To many, cannabis and competitive gaming might seem like two disparate industries. But it’s increasingly being proven that these two burgeoning markets have a lot in common, and that it’s only a matter of time before these commonalities are brought further to light.
The similarities are there when we take the time to look for them. Both the cannabis and esports industries are nascent, but developing quickly. Entrepreneurs in either marketplace are younger than is typical for more established lines of business. That youth movement is driven by new generations of people who see these industries as a big part of their futures.
Both industries have seen increased normalization in recent years. For esports, the stigma of gamers being labeled as geeks and nerds has faded. Gaming has become the world’s biggest entertainment industry, something that nearly everyone takes part in on some level.
Competitive gamers are certainly at the hardcore end of that spectrum. But for every successful arena show, for every big prize pool delivered, there is greater acceptance. What was once a novelty act is now seen in many circles as the future of sport.
The cannabis industry long dealt with harsher difficulties than name-calling and disbelief. Those representing the industry have fought long and hard against attempts at vilifying users and distributors alike. The recent allowance of cannabis growth and sales in many American states has represented the turning of a corner for cannabis, and it now seems inevitable that the country as a whole will accept cannabis.

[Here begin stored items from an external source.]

Relaxed structures: NdPd2Ge2

In NdPd2Ge2, every Ge atom was replaced by Sn or Pb. Each began in the structure of NdPd2Ge2, and the atoms and the lattice relaxed within its symmetry.

NdPd2Ge2 (I4/mmm), spin-polarized, relaxed in PBEsol (VASP):
{"group": "I4/mmm", "cell": {"a": 4.234, "c": 10.283}, "sites": [["Ge", "4e", 0, 0, 0.3795], ["Nd", "2a", 0, 0, 0], ["Pd", "4d", 0, 0.5, 0.25]]}

NdPd2Ge2 (I4/mmm), spin-polarized, relaxed in r2SCAN (our DFT code):
{"group": "I4/mmm", "cell": {"a": 4.318, "c": 10.187}, "sites": [["Ge", "4e", 0, 0, 0.3778], ["Nd", "2a", 0, 0, 0], ["Pd", "4d", 0, 0.5, 0.25]]}

NdPd2Ge2 (I4/mmm), spin-polarized, relaxed in HSE06 (our DFT code):
{"group": "I4/mmm", "cell": {"a": 4.36, "c": 10.173}, "sites": [["Ge", "4e", 0, 0, 0.375], ["Nd", "2a", 0, 0, 0], ["Pd", "4d", 0, 0.5, 0.25]]}

NdPd2Sn2 (I4/mmm), spin-polarized, unstable to distortion according to a learned potential, relaxed in mBEEF (VASP):
{"group": "I4/mmm", "cell": {"a": 4.624, "c": 10.607}, "sites": [["Nd", "2a", 0, 0, 0], ["Pd", "4d", 0, 0.5, 0.25], ["Sn", "4e", 0, 0, 0.3667]]}

NdPd2Pb2 (I4/mmm), spin-polarized, not the ground state, unstable to distortion according to a learned potential, relaxed in PBEsol (VASP):
{"group": "I4/mmm", "cell": {"a": 4.72, "c": 10.834}, "sites": [["Nd", "2a", 0, 0, 0], ["Pb", "4e", 0, 0, 0.3658], ["Pd", "4d", 0, 0.5, 0.25]]}

NdPd2Pb2 (I4/mmm), spin-polarized, not the ground state, unstable to distortion according to a learned potential, relaxed in r2SCAN (our DFT code):
{"group": "I4/mmm", "cell": {"a": 4.799, "c": 10.854}, "sites": [["Nd", "2a", 0, 0, 0], ["Pb", "4e", 0, 0, 0.3636], ["Pd", "4d", 0, 0.5, 0.25]]}

NdPd2Pb2 (I4/mmm), spin-polarized, not the ground state, unstable to distortion according to a learned potential, relaxed in mBEEF (VASP):
{"group": "I4/mmm", "cell": {"a": 4.841, "c": 10.621}, "sites": [["Nd", "2a", 0, 0, 0], ["Pb", "4e", 0, 0, 0.3605], ["Pd", "4d", 0, 0.5, 0.25]]}

NdPd2Sn2 (I4/mmm), held on the lattice of NdPd2Ge2, spin-polarized, relaxed in PBEsol (VASP):
{"group": "I4/mmm", "cell": {"a": 4.234, "c": 10.283}, "sites": [["Nd", "2a", 0, 0, 0], ["Pd", "4d", 0, 0.5, 0.25], ["Sn", "4e", 0, 0, 0.3773]]}

NdPd2Sn2 (I4/mmm), held on the lattice of NdPd2Ge2, spin-polarized, relaxed in mBEEF (VASP):
{"group": "I4/mmm", "cell": {"a": 4.314, "c": 10.122}, "sites": [["Nd", "2a", 0, 0, 0], ["Pd", "4d", 0, 0.5, 0.25], ["Sn", "4e", 0, 0, 0.3734]]}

But the crossover goes beyond this similar developmental track. There are direct examples of it. One prominent example is Hector “H3CZ” Rodriguez, a long-time esports executive most notably associated with the popular OpTic Gaming brand with roots in Call of Duty. H3CZ launched a line of cannabis-related products, identifying the links between the two industries and common audience.

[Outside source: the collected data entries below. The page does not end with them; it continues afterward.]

Relaxed surfaces of Mg2CuGaS4 (Pmn21)

Miller indices refer to the conventional cell with roughly a = 7.8 Å, b = 6.7 Å, c = 6.3 Å. A slab's termination, or an adsorbate's site, needn't be the most stable one. Unless it was free, the lattice is the bulk crystal's, which may come from another functional.

A (110) slab (6 Cu, 6 Ga, 12 Mg and 24 S atoms), relaxed in r2SCAN:
48
Lattice="6.3443 0 0 0 10.2565 0 0 0 28.6679" pbc="T T F"
S 0.873 2.383 7.138
S 3.874 10.106 7.564
Cu 2.964 1.901 7.757
Mg 6.126 0.484 8.012
S 0.697 5.869 8.34
S 4.101 3.636 8.716
Mg 3.032 5.77 8.725
Ga 0.095 3.718 8.759
Ga 3.208 9.535 9.626
S 0.919 9.542 9.755
Mg 0.02 7.336 10.158
S 3.918 7.406 10.211
S 0.738 2.931 10.859
Mg 3.198 2.874 10.881
S 4.063 0.645 11.265
Cu 0.034 0.736 11.338
Cu 3.182 6.583 12.279
S 0.873 6.674 12.341
Mg 0.016 4.422 12.663
S 3.903 4.394 12.686
Mg 3.189 10.225 13.431
S 0.732 10.205 13.456
S 4.08 8.014 13.875
Ga 0.019 8.072 13.929
Ga 3.192 3.633 14.739
S 0.907 3.69 14.793
Mg 0.017 1.479 15.237
S 3.905 1.499 15.212
S 0.73 7.31 15.982
Mg 3.188 7.282 16.005
S 4.045 5.03 16.327
Cu 0.01 5.122 16.389
Cu 3.206 0.712 17.329
S 0.89 0.803 17.403
Mg 0.026 8.83 17.787
S 3.91 8.773 17.809
S 0.746 4.298 18.457
Mg 3.192 4.368 18.51
S 4.092 2.162 18.913
Ga 0.035 2.169 19.042
Mg 6.204 5.935 19.943
Ga 3.267 7.986 19.909
S 0.929 8.068 19.951
S 3.87 5.835 20.328
Mg 2.954 0.964 20.656
Cu 6.136 9.803 20.911
S 0.702 1.598 21.104
S 4.045 9.321 21.53

A (010) slab (4 Cu, 4 Ga, 8 Mg and 16 S atoms), relaxed in r2SCAN:
32
Lattice="6.3443 0 0 0 7.7609 0 0 0 25.7649" pbc="T T F"
S 3.931 0 6.976
S 4.062 3.88 7.186
Cu 5.954 0 7.842
Ga 6.118 3.88 7.863
Mg 3.271 1.833 8.267
Mg 3.271 5.928 8.267
S 0.748 1.928 8.36
S 0.748 5.833 8.36
S 3.926 1.925 10.681
S 3.926 5.836 10.681
Mg 0.035 1.924 10.754
Mg 0.035 5.837 10.754
Ga 3.246 0 11.73
Cu 3.22 3.88 11.757
S 0.958 0 11.866
S 0.909 3.88 11.902
S 4.081 0 13.863
S 4.13 3.88 13.899
Cu 0.048 0 14.008
Ga 0.074 3.88 14.035
Mg 3.207 1.957 15.011
Mg 3.207 5.804 15.011
S 0.754 1.955 15.083
S 0.754 5.806 15.083
S 3.921 1.953 17.405
S 3.921 5.808 17.405
Mg 0.099 2.048 17.498
Mg 0.099 5.713 17.498
Ga 2.945 0 17.902
Cu 2.782 3.88 17.923
S 0.89 0 18.579
S 0.759 3.88 18.789

A (100) slab (4 Cu, 4 Ga, 8 Mg and 16 S atoms), relaxed in r2SCAN with the first 16 atoms held:
32
Lattice="6.3443 0 0 0 6.7055 0 0 0 27.9225" pbc="T T F"
S 3.882 4.528 11.04
S 0.71 2.178 11.082
Mg 3.165 2.179 11.052
Mg 6.337 4.526 11.07
S 4.059 1.049 13.002
Ga -0.001 1.131 13.002
Cu 3.17 5.607 13.002
S 0.857 5.722 13.002
S 0.71 2.178 14.921
Mg 6.337 4.526 14.933
Mg 3.165 2.179 14.951
S 3.882 4.528 14.963
S 4.029 0.983 16.882
Cu 6.342 1.099 16.882
Ga 3.172 5.575 16.882
S 0.887 5.656 16.882
S 0.615 1.985 6.949
S 3.833 4.527 7.207
Mg 2.858 2.33 7.471
Mg 6.171 4.094 7.549
Cu 0.052 1.217 9.035
S 4.023 0.98 9.095
Ga 3.149 5.566 9.112
S 0.852 5.654 9.089
S 0.754 2.214 18.787
S 3.922 4.53 18.776
Mg 3.218 2.161 18.891
Mg 0.049 4.551 18.906
Cu 3.016 6.039 20.226
Ga 6.134 0.834 20.285
S 0.885 5.739 20.848
S 4.075 1.174 20.926

A (120) slab (8 Cu, 8 Ga, 16 Mg and 32 S atoms), relaxed in r2SCAN:
64
Lattice="6.3443 0 0 0 16.9083 0 0 0 26.2438" pbc="T T F"
S 4.048 1.279 7.115
S 0.66 3.509 7.442
Ga 6.112 1.526 7.809
Mg 2.991 3.253 7.922
S 3.892 7.88 7.898
S 0.943 10.45 8.301
S 3.985 14.523 8.405
Mg 6.106 8.432 8.577
Cu 3.04 9.798 8.742
Mg 3.265 16.664 8.928
S 0.735 16.841 8.994
Cu 5.982 14.821 9.274
Mg 0.012 4.527 9.639
S 3.922 4.54 9.658
Ga 3.215 6.779 9.717
S 0.928 6.722 9.828
S 4.153 11.109 10.225
Ga 0.115 11.204 10.241
Mg 3.278 13.388 10.338
S 0.799 13.378 10.557
S 3.897 0.866 11.088
Mg 0.01 0.892 11.201
Cu 3.192 3.077 11.343
S 0.876 3.156 11.458
S 4.079 7.55 11.688
Cu 0.052 7.587 11.812
S 0.78 9.819 12.007
Mg 3.232 9.816 12.059
S 3.913 14.249 12.641
Mg 0.026 14.223 12.71
Ga 3.219 16.413 12.836
S 0.931 16.473 12.97
S 4.104 3.998 13.274
Ga 0.047 4.057 13.408
Mg 3.198 6.248 13.534
S 0.741 6.222 13.603
Mg 0.06 10.654 14.185
S 3.952 10.651 14.237
Cu 3.224 12.883 14.432
S 0.907 12.921 14.556
S 4.048 0.407 14.786
Cu 0.02 0.486 14.901
Mg 3.182 2.67 15.043
S 0.725 2.696 15.156
S 3.971 7.092 15.687
Mg 0.106 7.083 15.906
Ga 3.287 9.267 16.003
S 0.981 9.361 16.019
S 4.101 13.748 16.416
Ga 0.043 13.692 16.527
S 0.75 15.931 16.585
Mg 3.184 15.943 16.605
Cu 2.81 5.65 16.97
S 3.907 3.63 17.25
Mg 0.093 3.806 17.316
Cu 6.213 10.672 17.502
Mg 2.934 12.039 17.667
S 0.813 5.948 17.839
S 4.115 10.021 17.943
Mg 6.163 0.309 18.322
S 0.72 12.59 18.346
Ga 2.94 2.037 18.434
S 3.832 0.053 18.802
S 0.876 2.283 19.129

That audience can be seen at many of the developments across both marketplaces. There’s Esports Arena, a growing series of local venues that promote and host esports competitions.
On the flipside, there are companies like Glass House Farms, who are looking to establish a new normal in cannabis by growing high-quality products in a safe and reliable way, then communicating clearly and directing to consumers about how these products work. They also see the clear lines that connect audience interest in cannabis and gaming.
“We see a lot of crossover with the gaming audience. It’s a combination that makes sense,” Glass House Farms said.
For an industry that for so long was forced to shroud itself in secrecy, the development and success of Glass House Farms is a terrific example of what is possible when that shroud is lifted and great industry minds are enabled to do what they do best.
“We want people to know that if they’re looking for quality, we can provide that,” Glass House Farms said. “With our growth and development, it’s an exciting time, and we’re looking forward to the future.”
And the future seems very bright indeed for the cannabis industry, the same as it does for esports and for gaming in general.
As these two industries continue to develop, it’s likely that they will continue to converge. And there’s no limit as to what that might mean for fans of either.